Prompt => Scan the material that follows. Copy every line containing the word "remark".

Source records =>
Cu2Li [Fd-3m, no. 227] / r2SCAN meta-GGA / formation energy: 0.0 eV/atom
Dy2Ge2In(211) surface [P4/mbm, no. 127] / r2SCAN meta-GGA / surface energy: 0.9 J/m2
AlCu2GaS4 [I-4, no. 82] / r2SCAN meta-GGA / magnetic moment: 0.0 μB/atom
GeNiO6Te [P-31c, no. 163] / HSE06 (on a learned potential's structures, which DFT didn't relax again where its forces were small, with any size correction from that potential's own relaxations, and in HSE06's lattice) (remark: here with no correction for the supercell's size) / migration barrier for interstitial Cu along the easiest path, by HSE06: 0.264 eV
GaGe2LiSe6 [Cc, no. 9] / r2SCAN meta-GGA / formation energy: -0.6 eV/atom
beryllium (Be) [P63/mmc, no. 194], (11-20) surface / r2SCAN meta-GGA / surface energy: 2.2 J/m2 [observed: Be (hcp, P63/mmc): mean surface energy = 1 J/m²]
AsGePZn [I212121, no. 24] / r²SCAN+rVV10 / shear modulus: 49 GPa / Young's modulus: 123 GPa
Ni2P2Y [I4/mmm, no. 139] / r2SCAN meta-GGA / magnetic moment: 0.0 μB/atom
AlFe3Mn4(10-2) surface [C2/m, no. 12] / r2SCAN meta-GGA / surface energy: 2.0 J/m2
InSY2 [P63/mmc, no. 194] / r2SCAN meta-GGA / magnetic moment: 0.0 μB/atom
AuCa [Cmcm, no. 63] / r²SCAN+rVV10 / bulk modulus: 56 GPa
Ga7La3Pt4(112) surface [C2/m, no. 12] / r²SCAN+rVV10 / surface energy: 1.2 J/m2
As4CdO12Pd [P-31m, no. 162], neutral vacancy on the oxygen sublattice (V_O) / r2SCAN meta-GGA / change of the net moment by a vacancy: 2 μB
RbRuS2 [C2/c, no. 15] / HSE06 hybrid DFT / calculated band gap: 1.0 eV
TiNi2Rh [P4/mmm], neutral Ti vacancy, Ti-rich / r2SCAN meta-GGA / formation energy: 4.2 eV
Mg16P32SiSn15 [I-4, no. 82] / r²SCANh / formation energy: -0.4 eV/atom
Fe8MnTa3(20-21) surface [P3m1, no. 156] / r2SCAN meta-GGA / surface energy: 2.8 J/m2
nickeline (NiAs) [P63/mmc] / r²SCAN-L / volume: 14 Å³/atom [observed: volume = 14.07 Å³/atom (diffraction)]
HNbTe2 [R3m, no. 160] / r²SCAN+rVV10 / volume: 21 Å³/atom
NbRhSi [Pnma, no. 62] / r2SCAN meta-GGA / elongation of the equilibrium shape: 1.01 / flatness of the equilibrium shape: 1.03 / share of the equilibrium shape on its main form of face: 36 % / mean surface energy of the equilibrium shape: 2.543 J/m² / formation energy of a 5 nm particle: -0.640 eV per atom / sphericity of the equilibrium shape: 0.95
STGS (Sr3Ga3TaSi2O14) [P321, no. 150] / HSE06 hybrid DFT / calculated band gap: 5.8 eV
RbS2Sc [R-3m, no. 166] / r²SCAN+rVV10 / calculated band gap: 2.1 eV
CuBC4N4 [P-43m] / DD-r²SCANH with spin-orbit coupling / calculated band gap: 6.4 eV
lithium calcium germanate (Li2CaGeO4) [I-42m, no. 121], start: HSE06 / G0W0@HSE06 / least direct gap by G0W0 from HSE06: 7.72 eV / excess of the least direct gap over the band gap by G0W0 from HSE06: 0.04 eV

--

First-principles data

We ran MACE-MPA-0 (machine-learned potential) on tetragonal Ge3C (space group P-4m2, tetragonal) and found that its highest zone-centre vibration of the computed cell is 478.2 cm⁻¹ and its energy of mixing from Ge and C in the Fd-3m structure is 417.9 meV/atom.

==

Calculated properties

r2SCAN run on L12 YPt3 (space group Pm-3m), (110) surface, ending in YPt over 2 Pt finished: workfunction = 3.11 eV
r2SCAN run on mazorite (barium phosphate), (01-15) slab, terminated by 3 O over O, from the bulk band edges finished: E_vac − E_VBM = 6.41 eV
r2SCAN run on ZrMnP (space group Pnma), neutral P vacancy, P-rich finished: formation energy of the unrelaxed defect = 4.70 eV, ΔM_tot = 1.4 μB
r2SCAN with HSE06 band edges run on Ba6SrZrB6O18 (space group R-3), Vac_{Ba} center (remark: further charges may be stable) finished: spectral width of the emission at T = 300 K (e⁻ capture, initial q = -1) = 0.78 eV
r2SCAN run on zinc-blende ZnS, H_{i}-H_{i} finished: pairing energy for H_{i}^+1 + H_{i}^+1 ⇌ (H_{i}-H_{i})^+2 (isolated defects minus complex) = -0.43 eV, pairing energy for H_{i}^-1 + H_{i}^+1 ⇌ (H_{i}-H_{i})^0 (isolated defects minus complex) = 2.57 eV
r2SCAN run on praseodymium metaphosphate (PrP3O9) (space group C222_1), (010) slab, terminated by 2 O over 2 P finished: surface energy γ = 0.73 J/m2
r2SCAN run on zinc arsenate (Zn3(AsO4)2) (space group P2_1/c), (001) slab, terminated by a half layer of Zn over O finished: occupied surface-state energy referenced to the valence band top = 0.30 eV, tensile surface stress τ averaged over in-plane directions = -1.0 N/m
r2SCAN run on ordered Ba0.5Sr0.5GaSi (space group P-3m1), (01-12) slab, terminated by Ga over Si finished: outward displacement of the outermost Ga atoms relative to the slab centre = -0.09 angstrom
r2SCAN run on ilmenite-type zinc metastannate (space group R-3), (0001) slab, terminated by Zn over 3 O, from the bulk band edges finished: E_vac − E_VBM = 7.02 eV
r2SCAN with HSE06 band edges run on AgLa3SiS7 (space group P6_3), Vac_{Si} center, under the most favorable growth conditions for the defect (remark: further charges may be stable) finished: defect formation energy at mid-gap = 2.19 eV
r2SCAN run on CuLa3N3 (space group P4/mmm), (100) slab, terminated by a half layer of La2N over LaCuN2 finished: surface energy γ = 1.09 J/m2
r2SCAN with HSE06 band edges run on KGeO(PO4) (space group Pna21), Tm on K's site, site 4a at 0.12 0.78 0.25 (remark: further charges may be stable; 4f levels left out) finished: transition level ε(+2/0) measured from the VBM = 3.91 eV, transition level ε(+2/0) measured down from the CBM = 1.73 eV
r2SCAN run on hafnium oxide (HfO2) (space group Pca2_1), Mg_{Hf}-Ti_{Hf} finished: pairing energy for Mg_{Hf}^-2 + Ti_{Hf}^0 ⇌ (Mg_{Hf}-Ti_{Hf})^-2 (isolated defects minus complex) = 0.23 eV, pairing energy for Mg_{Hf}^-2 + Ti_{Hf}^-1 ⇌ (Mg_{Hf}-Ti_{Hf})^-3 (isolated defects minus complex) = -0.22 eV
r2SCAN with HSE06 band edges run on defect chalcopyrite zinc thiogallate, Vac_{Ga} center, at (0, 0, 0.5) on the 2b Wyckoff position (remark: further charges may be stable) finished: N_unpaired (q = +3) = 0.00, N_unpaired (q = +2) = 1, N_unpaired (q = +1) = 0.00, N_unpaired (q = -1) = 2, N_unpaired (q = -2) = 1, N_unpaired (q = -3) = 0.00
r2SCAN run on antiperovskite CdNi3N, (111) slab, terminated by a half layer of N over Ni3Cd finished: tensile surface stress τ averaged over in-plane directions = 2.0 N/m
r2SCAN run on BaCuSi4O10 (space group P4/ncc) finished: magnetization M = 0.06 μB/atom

Result of this exercise =>
GeNiO6Te [P-31c, no. 163] / HSE06 (on a learned potential's structures, which DFT didn't relax again where its forces were small, with any size correction from that potential's own relaxations, and in HSE06's lattice) (remark: here with no correction for the supercell's size) / migration barrier for interstitial Cu along the easiest path, by HSE06: 0.264 eV
r2SCAN with HSE06 band edges run on Ba6SrZrB6O18 (space group R-3), Vac_{Ba} center (remark: further charges may be stable) finished: spectral width of the emission at T = 300 K (e⁻ capture, initial q = -1) = 0.78 eV
r2SCAN with HSE06 band edges run on AgLa3SiS7 (space group P6_3), Vac_{Si} center, under the most favorable growth conditions for the defect (remark: further charges may be stable) finished: defect formation energy at mid-gap = 2.19 eV
r2SCAN with HSE06 band edges run on KGeO(PO4) (space group Pna21), Tm on K's site, site 4a at 0.12 0.78 0.25 (remark: further charges may be stable; 4f levels left out) finished: transition level ε(+2/0) measured from the VBM = 3.91 eV, transition level ε(+2/0) measured down from the CBM = 1.73 eV
r2SCAN with HSE06 band edges run on defect chalcopyrite zinc thiogallate, Vac_{Ga} center, at (0, 0, 0.5) on the 2b Wyckoff position (remark: further charges may be stable) finished: N_unpaired (q = +3) = 0.00, N_unpaired (q = +2) = 1, N_unpaired (q = +1) = 0.00, N_unpaired (q = -1) = 2, N_unpaired (q = -2) = 1, N_unpaired (q = -3) = 0.00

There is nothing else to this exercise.